This was an interesting read, relating sin and cos to geometrical definitions was something I noticed that didn’t get covered in lectures – so I’m glad to see it here. A couple of things I’m not sure about in the final section ‘lengths of curves’: Is M meant to be the upper bound for the moduli of g'(t) and h'(t) (rather than g and h as you’ve written)? Why is it the same c_i for g and h?

Many thanks. I’ve made some adjustments to deal with these slips.

3. mathtuition88 Says:

Reblogged this on Singapore Maths Tuition.

4. jason fordham Says:

Tim, isn’t all the geometry you could ever want available quickly from f() = exp(i theta)? Establish that it’s a circle from dynamics: exp(0) is 1, first derivative is i.f() at right angles to f(), second derivative is -f(). Separate real and imaginary parts, and we are done, as my 1A lecturer used to say.

• gowers Says:

That sounds like a good suggestion. The fact that it’s a circle follows from the fact that $\sin^2\theta+\cos^2\theta=1$, which I proved in the course. The main point that needs to be established is that the angle between the vectors from 0 to 1 and from 0 to $e^{i\theta}$ is $\theta$, in the normal geometrical sense. If we define angles as lengths of circular arcs, then some kind of definition of length is again going to be necessary. We could I suppose define the length to be the integral of the modulus of the derivative of $e^{i\theta}$, which is constant at 1, and therefore integrates to $\theta$. But if one wants to justify that definition of length, then some kind of approximation by piecewise linear paths is (I think) necessary.

However, I agree that this approach looks simpler, since it avoids the integral of $1/\sqrt{1-x^2}$. Having said that, I’m quite pleased to have had an excuse to discuss briefly why that integral is a natural one and why the usual substitution into it is also natural.

• gowers Says:

Thinking about this further, I realize that we don’t need to involve the complex numbers. I was just wrong when I said that we can’t parametrize the circle as $(\cos\theta,\sin\theta)$. We can, provided we use the power-series definition. If we then calculate the length using that parametrization, the calculation is simpler. I’m about to add to the post to make this point.

5. Thomas Lumley Says:

Do you need the integration in the $e^{i\theta}$ version?
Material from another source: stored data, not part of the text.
Relaxed structures: HfMoTiN3

Biaxial strain was applied to HfMoTiN3 in the (001) plane. Positive strain is tensile. Indices refer to the conventional cell of the ordered crystal (Imm2). The atoms and the rest of the lattice relaxed, so that the only stress is the imposed one.

HfMoTiN3 (Imm2), +1% biaxial strain in the (001) plane, relaxed in PBE (VASP):
{"group": "Imm2", "cell": {"a": 3.112, "b": 4.414, "c": 9.321}, "sites": [["Hf", "2a", 0, 0, 0.3365], ["Mo", "2a", 0, 0, 0.0089], ["N", "2b", 0, 0.5, 0.0021], ["N", "2b", 0, 0.5, 0.3247], ["N", "2b", 0, 0.5, 0.6715], ["Ti", "2a", 0, 0, 0.6563]]}

HfMoTiN3 (Imm2), +2% biaxial strain in the (001) plane, relaxed in PBE (VASP):
{"group": "Imm2", "cell": {"a": 3.143, "b": 4.457, "c": 9.238}, "sites": [["Hf", "2a", 0, 0, 0.3359], ["Mo", "2a", 0, 0, 0.0077], ["N", "2b", 0, 0.5, 0.0027], ["N", "2b", 0, 0.5, 0.3249], ["N", "2b", 0, 0.5, 0.671], ["Ti", "2a", 0, 0, 0.6579]]}

HfMoTiN3 (Imm2), +3% biaxial strain in the (001) plane, relaxed in PBE (VASP):
{"group": "Imm2", "cell": {"a": 3.174, "b": 4.501, "c": 9.156}, "sites": [["Hf", "2a", 0, 0, 0.3354], ["Mo", "2a", 0, 0, 0.0062], ["N", "2b", 0, 0.5, 0.0032], ["N", "2b", 0, 0.5, 0.325], ["N", "2b", 0, 0.5, 0.6704], ["Ti", "2a", 0, 0, 0.6598]]}

HfMoTiN3 (Imm2), +3% biaxial strain in the (001) plane, other dimensions held, relaxed in PBE (VASP):
{"group": "Imm2", "cell": {"a": 3.174, "b": 4.501, "c": 9.406}, "sites": [["Hf", "2a", 0, 0, 0.335], ["Mo", "2a", 0, 0, 0.0118], ["N", "2b", 0, 0.5, 0], ["N", "2b", 0, 0.5, 0.3254], ["N", "2b", 0, 0.5, 0.6717], ["Ti", "2a", 0, 0, 0.6561]]}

If you take a $P$ on the circle and form a right-angled triangle $OPQ$ with the origin 0 and a point $Q$ on the x-axis, then from the fact that $|OP|=1$ you have the coordinates of $P$ as $(\cos \angle QOP, \sin \angle QOP)$ for the geometric definition of $\sin$ and $\cos$, and $(\cos\theta, \sin\theta)$ for the power-series definition of $\sin$ and $\cos$, so that the geometric and power-series functions agree when the $\theta$ is the geometric angle.

• gowers Says:

I’m trying to understand this argument, but I’m not sure I do. I agree that the coordinates of $P$ are what you say they are in geometric terms. I also agree that they are $(\cos\theta,\sin\theta)$ for some $\theta$ with the power-series definition. But what I can’t rule out trivially is that the geometric functions and the power-series functions don’t coincide, so $\theta$ and $\angle QOP$ are not the same.

6. Vincent Says:

Under “Calculating the length of a circular arc” there seems to be a small typo: “for each t between x and y”. Shouldn’t that be between x and 1, or even between 0 and 1?

Thanks — I’ve corrected it now.

7. Atom Says:

So sir, how does one define TAN X using power series given that TAN(0)=0?

• gowers Says:

I defined it as $\sin x/\cos x$, which is using power series even if it isn’t expressing $\tan x$ as a power series in $x$.

Here is a blog post by Wen Jia Liu that explains how to work out the power series of $\tan x$.

8. OMF Says:

Using the power-series definitions, we proved several facts about trigonometric functions, such as the addition formulae, their derivatives, and the fact that they are periodic.

I could go on a tirade here about how this is completely backwards, and and how all of these properties need to be proven before then deriving the derivatives of sin/cos and then and only then should these derivatives be used to find the taylor series for sin and cosine, but then I noticed that you are teaching an analysis course; so carry on I suppose.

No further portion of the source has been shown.